Problem details: The required result is every line of the records that includes "calculated".

Data supplied:
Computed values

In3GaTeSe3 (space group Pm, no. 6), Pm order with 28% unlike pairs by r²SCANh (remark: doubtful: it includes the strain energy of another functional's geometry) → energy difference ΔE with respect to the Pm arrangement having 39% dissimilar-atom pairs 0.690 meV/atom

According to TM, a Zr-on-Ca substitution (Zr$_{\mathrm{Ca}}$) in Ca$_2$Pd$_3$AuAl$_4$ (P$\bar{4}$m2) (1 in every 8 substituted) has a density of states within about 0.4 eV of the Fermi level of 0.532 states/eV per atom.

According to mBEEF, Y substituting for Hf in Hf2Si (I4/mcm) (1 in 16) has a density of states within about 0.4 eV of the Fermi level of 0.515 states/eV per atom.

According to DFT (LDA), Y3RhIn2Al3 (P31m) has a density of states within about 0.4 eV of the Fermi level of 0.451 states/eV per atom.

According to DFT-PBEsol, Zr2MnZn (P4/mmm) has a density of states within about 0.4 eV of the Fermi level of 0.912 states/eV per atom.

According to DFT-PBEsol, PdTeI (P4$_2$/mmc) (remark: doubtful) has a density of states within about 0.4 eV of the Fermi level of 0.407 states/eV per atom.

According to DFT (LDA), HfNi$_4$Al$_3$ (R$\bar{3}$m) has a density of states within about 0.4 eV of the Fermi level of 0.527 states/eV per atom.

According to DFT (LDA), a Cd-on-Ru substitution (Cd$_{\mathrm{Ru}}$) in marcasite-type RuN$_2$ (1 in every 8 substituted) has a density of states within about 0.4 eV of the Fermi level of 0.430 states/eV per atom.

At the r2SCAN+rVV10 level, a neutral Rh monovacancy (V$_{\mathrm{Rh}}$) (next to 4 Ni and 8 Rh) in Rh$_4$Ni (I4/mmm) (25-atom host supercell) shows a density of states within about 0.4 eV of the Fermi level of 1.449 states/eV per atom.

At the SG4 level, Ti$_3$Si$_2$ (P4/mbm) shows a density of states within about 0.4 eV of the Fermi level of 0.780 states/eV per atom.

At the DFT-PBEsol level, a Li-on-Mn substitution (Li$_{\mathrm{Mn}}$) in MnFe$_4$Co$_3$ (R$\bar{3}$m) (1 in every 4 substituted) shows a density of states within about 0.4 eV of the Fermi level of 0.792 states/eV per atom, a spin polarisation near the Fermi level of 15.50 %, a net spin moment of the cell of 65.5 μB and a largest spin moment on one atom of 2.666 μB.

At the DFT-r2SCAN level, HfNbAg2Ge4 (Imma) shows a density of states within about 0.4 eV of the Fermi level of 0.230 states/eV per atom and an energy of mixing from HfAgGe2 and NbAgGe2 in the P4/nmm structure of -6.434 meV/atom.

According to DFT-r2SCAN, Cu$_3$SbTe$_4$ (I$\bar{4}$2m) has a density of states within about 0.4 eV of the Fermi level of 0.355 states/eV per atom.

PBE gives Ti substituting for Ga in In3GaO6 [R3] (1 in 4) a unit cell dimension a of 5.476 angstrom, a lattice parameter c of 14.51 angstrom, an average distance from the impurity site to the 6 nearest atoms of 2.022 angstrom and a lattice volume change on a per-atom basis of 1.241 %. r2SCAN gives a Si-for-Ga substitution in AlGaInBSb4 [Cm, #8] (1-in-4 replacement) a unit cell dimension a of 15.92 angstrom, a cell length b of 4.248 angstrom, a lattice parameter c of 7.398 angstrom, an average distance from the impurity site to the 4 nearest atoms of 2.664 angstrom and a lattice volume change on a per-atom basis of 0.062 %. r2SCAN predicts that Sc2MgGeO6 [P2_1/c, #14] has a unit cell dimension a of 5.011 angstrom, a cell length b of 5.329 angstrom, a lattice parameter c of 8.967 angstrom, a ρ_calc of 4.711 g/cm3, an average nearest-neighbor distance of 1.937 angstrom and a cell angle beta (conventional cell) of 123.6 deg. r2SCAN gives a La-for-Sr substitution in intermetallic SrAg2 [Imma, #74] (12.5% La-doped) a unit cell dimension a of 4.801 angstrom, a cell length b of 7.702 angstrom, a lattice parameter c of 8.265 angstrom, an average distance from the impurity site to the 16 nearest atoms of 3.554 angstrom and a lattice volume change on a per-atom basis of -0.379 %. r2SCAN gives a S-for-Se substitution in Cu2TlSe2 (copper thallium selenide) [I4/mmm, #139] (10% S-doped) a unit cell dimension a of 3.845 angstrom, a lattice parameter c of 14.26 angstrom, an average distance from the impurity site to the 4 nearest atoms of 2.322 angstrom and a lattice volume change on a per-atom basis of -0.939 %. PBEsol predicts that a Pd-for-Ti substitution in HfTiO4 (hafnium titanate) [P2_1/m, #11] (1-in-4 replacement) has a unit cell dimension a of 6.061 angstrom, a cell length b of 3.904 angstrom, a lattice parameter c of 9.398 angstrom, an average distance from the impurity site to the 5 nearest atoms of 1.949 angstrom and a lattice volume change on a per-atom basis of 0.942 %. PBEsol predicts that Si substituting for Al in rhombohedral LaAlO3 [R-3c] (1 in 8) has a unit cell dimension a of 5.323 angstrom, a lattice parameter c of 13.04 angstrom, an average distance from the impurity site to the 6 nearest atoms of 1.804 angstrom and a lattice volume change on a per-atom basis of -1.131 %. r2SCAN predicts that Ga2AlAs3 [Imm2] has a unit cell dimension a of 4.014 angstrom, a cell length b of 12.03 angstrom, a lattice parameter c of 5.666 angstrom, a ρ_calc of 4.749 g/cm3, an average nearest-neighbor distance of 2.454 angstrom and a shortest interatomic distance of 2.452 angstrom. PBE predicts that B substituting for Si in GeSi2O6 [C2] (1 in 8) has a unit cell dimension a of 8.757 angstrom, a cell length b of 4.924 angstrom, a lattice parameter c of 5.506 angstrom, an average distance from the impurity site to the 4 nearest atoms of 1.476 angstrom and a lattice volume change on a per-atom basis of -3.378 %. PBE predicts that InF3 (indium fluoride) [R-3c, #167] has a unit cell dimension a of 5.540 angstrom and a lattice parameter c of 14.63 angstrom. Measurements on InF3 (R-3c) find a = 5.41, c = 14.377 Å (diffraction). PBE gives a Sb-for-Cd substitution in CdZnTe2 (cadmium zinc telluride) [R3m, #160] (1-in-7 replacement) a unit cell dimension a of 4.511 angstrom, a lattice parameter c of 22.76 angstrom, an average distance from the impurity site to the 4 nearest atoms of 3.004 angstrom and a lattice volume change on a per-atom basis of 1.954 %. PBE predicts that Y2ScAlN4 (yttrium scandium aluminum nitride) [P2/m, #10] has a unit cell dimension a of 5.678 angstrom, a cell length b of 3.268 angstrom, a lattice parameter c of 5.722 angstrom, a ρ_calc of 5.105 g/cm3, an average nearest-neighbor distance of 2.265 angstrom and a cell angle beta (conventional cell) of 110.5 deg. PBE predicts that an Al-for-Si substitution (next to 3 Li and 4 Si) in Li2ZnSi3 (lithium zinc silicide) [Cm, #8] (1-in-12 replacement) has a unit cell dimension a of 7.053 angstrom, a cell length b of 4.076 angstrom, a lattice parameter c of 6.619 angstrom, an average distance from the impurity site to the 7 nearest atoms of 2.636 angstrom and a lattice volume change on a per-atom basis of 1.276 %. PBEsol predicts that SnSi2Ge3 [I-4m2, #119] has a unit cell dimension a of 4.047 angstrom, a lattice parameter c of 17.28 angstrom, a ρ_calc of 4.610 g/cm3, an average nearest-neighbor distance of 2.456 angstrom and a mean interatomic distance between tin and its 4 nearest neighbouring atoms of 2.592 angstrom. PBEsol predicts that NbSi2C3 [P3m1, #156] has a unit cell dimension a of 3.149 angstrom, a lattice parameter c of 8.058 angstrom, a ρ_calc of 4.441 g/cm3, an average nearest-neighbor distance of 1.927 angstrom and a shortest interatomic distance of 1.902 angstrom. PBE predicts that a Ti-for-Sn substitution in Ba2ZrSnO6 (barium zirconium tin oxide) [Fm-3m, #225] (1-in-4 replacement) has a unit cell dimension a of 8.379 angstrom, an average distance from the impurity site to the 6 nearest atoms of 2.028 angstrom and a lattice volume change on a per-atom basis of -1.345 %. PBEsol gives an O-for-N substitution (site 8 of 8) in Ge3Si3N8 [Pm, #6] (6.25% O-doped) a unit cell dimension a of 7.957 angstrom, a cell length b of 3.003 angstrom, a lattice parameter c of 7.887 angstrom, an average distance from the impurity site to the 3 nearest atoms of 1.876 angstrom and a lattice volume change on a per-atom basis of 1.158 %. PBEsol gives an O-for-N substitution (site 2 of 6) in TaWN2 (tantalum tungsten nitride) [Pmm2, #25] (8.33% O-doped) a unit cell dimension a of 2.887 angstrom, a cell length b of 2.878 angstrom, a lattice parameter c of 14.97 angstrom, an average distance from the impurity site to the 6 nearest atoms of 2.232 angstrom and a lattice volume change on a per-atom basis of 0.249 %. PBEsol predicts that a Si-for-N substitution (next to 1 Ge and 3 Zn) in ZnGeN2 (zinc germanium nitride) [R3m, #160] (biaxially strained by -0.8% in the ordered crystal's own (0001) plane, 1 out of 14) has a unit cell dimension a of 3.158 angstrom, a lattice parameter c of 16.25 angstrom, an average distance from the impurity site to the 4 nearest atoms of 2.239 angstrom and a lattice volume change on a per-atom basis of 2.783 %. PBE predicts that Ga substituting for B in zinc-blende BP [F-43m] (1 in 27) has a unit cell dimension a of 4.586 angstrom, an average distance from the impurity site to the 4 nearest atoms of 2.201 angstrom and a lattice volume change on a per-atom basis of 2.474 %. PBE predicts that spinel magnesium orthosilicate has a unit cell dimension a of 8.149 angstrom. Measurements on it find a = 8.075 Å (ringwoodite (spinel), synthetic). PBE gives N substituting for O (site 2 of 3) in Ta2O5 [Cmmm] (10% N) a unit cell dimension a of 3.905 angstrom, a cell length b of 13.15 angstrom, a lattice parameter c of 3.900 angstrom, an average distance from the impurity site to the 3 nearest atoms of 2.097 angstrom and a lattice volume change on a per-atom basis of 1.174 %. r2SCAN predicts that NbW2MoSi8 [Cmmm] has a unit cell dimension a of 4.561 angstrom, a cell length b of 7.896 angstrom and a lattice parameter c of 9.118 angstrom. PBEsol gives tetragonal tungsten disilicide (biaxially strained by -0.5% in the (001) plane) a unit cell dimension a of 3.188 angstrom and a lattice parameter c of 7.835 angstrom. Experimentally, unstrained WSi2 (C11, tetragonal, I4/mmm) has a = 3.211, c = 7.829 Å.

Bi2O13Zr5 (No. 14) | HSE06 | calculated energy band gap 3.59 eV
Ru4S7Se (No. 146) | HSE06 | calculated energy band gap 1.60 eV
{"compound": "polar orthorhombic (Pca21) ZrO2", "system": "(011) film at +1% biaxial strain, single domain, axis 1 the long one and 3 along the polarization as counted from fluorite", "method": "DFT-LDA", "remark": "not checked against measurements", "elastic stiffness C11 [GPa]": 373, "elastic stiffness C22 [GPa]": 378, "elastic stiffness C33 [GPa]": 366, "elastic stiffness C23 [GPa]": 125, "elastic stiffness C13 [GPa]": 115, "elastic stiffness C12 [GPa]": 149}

Response area:
Bi2O13Zr5 (No. 14) | HSE06 | calculated energy band gap 3.59 eV
Ru4S7Se (No. 146) | HSE06 | calculated energy band gap 1.60 eV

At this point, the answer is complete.